TEXT SHOWN:
- Opening Delimiter -

Research

Secrets in your Bundle(.js) - The Festive Gift Attackers Always Wanted

Benjamin Marr
Author
Benjamin Marr
Security Engineer

News of leaked API keys and the breaches that follow have been commonplace lately. So why is it that these secret, sensitive tokens seem to be getting so easily leaked or exposed?

We recently reviewed our own secrets detection capabilities, and did a deep dive into the types of secret exposures that traditional vulnerability scanners can detect. We developed a novel secrets detection method, and what we found was astonishing. This project revealed that there is a major class of leaked secrets weakness that is not being handled sufficiently by existing tooling - especially when it comes to secrets used by single-page applications.

We discovered and reported a plethora of critically sensitive secrets exposed by application front-ends. This included hundreds of Github API keys (some with full repository access), tokens providing us access to private ticketing systems, and lots more, such as secrets giving us the ability to post messages to private Slack channels.

- Closing Delimiter -

TASK DETAILS:
Using the article on secrets in JavaScript bundles, answer the following:
1. What is Benjamin Marr's job title?
2. Which kind of applications is singled out when the article describes the class of leaked secrets weakness that existing tooling does not handle sufficiently?
3. How many Github API keys does the article say were included among the exposed secrets?

PROVIDED DATA:
- Opening Delimiter -

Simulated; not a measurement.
{"formula": "LaRhSi2", "space_group": "Cmcm", "property": "optical response and colour of a metal", "method": {"name": "r²SCAN", "program": "dft", "known_error": "In our tests on 21 metals, its reflectance near 633 nm missed the measured one by 4 percentage points in the median, but by 19 to 28 in copper, TiN and AuAl₂, and in an earlier test by 38 in VN."}, "notes": ["The spectrum is that of independent particles, without local fields or spin–orbit coupling. The free electrons' damping isn't calculated, but taken as 0.1 eV. The transitions between bands are smeared by 0.1 eV, and their lifetimes, which would smooth peaks and dips, are left out.", "A reflectance is a flat surface's at normal incidence, and the colour is that of its mirror reflection in daylight. They and ε are means over polarisations. The film is free-standing and has that mean ε, and the sunlight is AM1.5G. The sphere is far smaller than the wavelength, and a value for a range is a mean over photon energy.", "r²SCAN misplaces the f levels of La, so the transitions from or to them are unreliable.", "The lowest plasmon is taken as the first energy at which ε₁ rises through zero with an ε₂ under 2, or under 5 if that zero is sharp. The strongest peak of energy loss can lie far higher. Over 8 eV ε₁ often grazes zero, so the plasmon can be many eV wide, and another zero could have counted. Its energy hasn't been tested against measurement."], "structure": {"cell": {"a": 4.339, "b": 16.952, "c": 4.204}, "sites": [["La", "4c", 0, 0.1058, 0.25], ["Rh", "4c", 0, 0.3192, 0.25], ["Si", "4c", 0, 0.4598, 0.25], ["Si", "4c", 0, 0.7505, 0.25]], "relaxed_in": "r²SCAN", "starting_structure": "a calculated one from the Open Quantum Materials Database"}, "values": {"unscreened_plasma_energy_of_free_electrons_eV": 4.63, "least_unscreened_plasma_energy_over_polarisations_eV": 2.71, "polarisation_of_plasmon_and_onset": "along c", "lowest_plasmon_eV": 15.4, "interband_onset_eV": null, "reflectance_percent": {"450 nm": 43, "550 nm": 47, "633 nm": 49, "650 nm": 49}, "permittivity_at_633_nm": {"ε1": 0.96, "ε2": 15}, "interband_ε2": {"0.5 eV": 47, "0.75 eV": 29, "1 eV": 22, "1.25 eV": 15, "1.5 eV": 13, "2 eV": 15, "3 eV": 10, "5 eV": 8.8}, "colour_CIELAB": {"L*": 74, "a*": -1, "b*": 4, "C*": 4}, "sunlight_absorbed_by_an_opaque_piece_percent": 45, "daylight_through_a_10_nm_film_percent": 31, "width_of_hyperbolic_range_eV": 0.0, "absorption_of_a_small_sphere_in_water_um2_per_um3": {"400 to 700 nm": 19, "700 to 1350 nm": 7.9}, "mean_interband_ε2_from_800_to_2500_nm": 24}, "ground_state": {"method": "r²SCAN", "program": "dft", "energy_above_hull_meV_per_atom": 5, "magnetic_order": "none"}, "notes_on_the_results": {"notes": ["The free electrons' plasma energy is 4.63 eV (5.0 along a, 2.7 along b and 5.6 along c). The plasmon is given for light polarised along c, where the crystal conducts best. That polarisation's ε₁ first rises through zero at 2.09 eV, but with an ε₂ of 13 that is too damped to count as a plasmon. The lowest zero that is sharp, or has little loss, is the plasmon at 15.40 eV.", "For light polarised along c, the ε₂ of the transitions between bands is already over 1 at 0.3 eV, the lowest energy that is looked at, so no onset is given. A clear window, in which it stays under 1 just above the plasmon, is looked for only where the plasmon lies under 5 eV.", "At 633 nm, by axis, ε is −0.18 + 13i along a, 4.1 + 20i along b and −1.0 + 14i along c. Depending on the polarisation, it reflects 46% along a, 51% along b and 49% along c, a contrast of 4 points by the unrounded values.", "The absorption of a small sphere of it in water has no strong, clear peak between 0.5 and 5 eV, but rises to 49 μm² per μm³ by 5 eV. The sphere's plasmon needs ε₁ near −3.5 and a small ε₂.", "From 4.61 eV to 6.26 eV, ε₁ is negative for one polarisation and positive for another, and that is the widest of several such stretches. But to count as hyperbolic it has to be larger in size than ε₂ in both, and no such range is 0.05 eV wide. Within that stretch it comes nearest at 5.68 eV, where ε is 1.5 + 9.6i along a, −0.28 + 7.4i along b and −0.99 + 7.8i along c."]}, "run_times": {"this_property": ["r²SCAN single point with independent-particle optics (8 atoms, 384 k-points, 80 empty bands): 12 min on 4 vCPUs (AMD EPYC)."]}}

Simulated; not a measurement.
{"formula": "Na2MnSnCl6", "space_group": "R3", "property": "orbital make-up of the electronic states", "method": {"name": "r²SCAN+U+rVV10 (U = 1.7 eV on Mn), with Löwdin's projections of the states", "program": "our DFT code", "known_error": "In our tests on eleven compounds of Cr to Ni, VASP's U, which acts on other orbitals than our DFT code's, gave the d states 1 to 9 points more of the valence edge, in one made the lowest empty state another band's, and moved the d states' centre up by up to 0.4 eV and the anion's p down by up to 0.6 in the five where those were compared, while another choice of orbitals often changes a share by 10 to 60% of itself."}, "notes": ["Our DFT code projects the states on free atoms' orbitals, made orthogonal by Löwdin's method, and our own script averages over energy, so counts and shares are approximate.", "A shell's centre is the mean energy of the middle 80% of its filled states, over all its element's atoms, and its marks are the means around their 10% and 90% points. Its count includes its share of the bonds, so a formally empty shell has one too.", "Energies are from the valence-band top, and states are counted down to −12 eV, or −17 for Sn 5s, Sn 5p and Cl 3p. A shell may have gaps between its marks, so its centre is a mean and needn't be a level. Weight in a distant band can pull a mark far out, and the centre too.", "The U lowers the filled states of the shell that it acts on and raises the empty ones, so these figures depend on its size.", "The shares of the highest filled and the lowest empty state are means over any states that are degenerate with them. Those within 0.3 eV can differ, since a flatter band nearby can outweigh that state.", "The rest of the states lies in shells that aren't named, such as most elements' outer s, or in no orbital, as between the atoms. Most metals' empty p shells aren't projected on, so their neighbours' counts and shares take in part of that weight.", "These states are calculated without spin–orbit coupling, which would split Sn 5p.", "The remaining notes are on the crystal's structure and ground state.", "In our tests on five chlorides and bromides, the gap in r²SCAN with a U was up to 1.5 eV too narrow.", "With spin–orbit coupling a gap in r²SCAN+U+rVV10 is usually too narrow, so it needn't be nearer the real one than the gap without.", "r²SCAN+U+rVV10 can choose the wrong magnetic order, or give one to a crystal that really has none."], "structure": {"cell": {"a": 6.839, "c": 18.466}, "sites": [["Na", "3a", 0, 0, 0], ["Na", "3a", 0, 0, 0.4922], ["Mn", "3a", 0, 0, 0.6921], ["Sn", "3a", 0, 0, 0.1969], ["Cl", "9b", 0.0062, 0.363, 0.4278], ["Cl", "9b", 0.041, 0.6682, 0.2688]], "relaxed_in": "r²SCAN+U+rVV10 (U = 1.7 eV on Mn)", "starting_structure": "a calculated one from the Alexandria database"}, "values": {"filled_shells": {"Mn 3d": {"electrons_per_atom": 5.2, "centre_eV": -3.29, "lower_mark_eV": -4.5, "upper_mark_eV": -1.3}, "Sn 5s": {"electrons_per_atom": 1.9, "centre_eV": -4.6, "lower_mark_eV": -7.3, "upper_mark_eV": -0.2}, "Sn 5p": {"electrons_per_atom": 1.3, "centre_eV": null, "lower_mark_eV": null, "upper_mark_eV": -2.4}, "Cl 3p": {"electrons_per_atom": 5.6, "centre_eV": -2.68, "lower_mark_eV": -4.2, "upper_mark_eV": -1.5}}, "shares_within_0.3_eV_of_the_valence_band_top_percent": {"Cl 3p": 61, "Sn 5s": 27, "Mn 3d": 9, "Sn 5p": 1, "the rest": 2}, "shares_within_0.3_eV_of_the_conduction_band_bottom_percent": {"Sn 5p": 48, "Mn 3d": 29, "Cl 3p": 8, "the rest": 15}, "shares_of_the_highest_filled_state_percent": {"Cl 3p": 62, "Sn 5s": 26, "Mn 3d": 9, "Sn 5p": 1, "the rest": 2}, "shares_of_the_lowest_empty_state_percent": {"Sn 5p": 49, "Mn 3d": 23, "Cl 3p": 7, "the rest": 20}}, "ground_state": {"method": "r²SCAN+U+rVV10", "program": "our DFT code", "energy_above_hull_meV_per_atom": 39, "magnetic_order": "antiferromagnetic"}, "notes_on_the_results": {"notes": ["Part of Sn 5p lies far down, among the s bands, which pull its lower mark down to −14.9 eV, and can pull its centre too, which comes out at −5.19 eV, so neither is given as a value."]}, "run_times": {"this_property": ["Our DFT code, r²SCAN+U+rVV10 single point with density of states (20 atoms, 60 k-points, 450-point k-mesh for the density of states, spin-polarised): 2.1 min on 16 vCPUs (AMD EPYC)."]}}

- Closing Delimiter -

EXERCISE SOLUTION:
1. Security Engineer
2. Single-page applications
3. Hundreds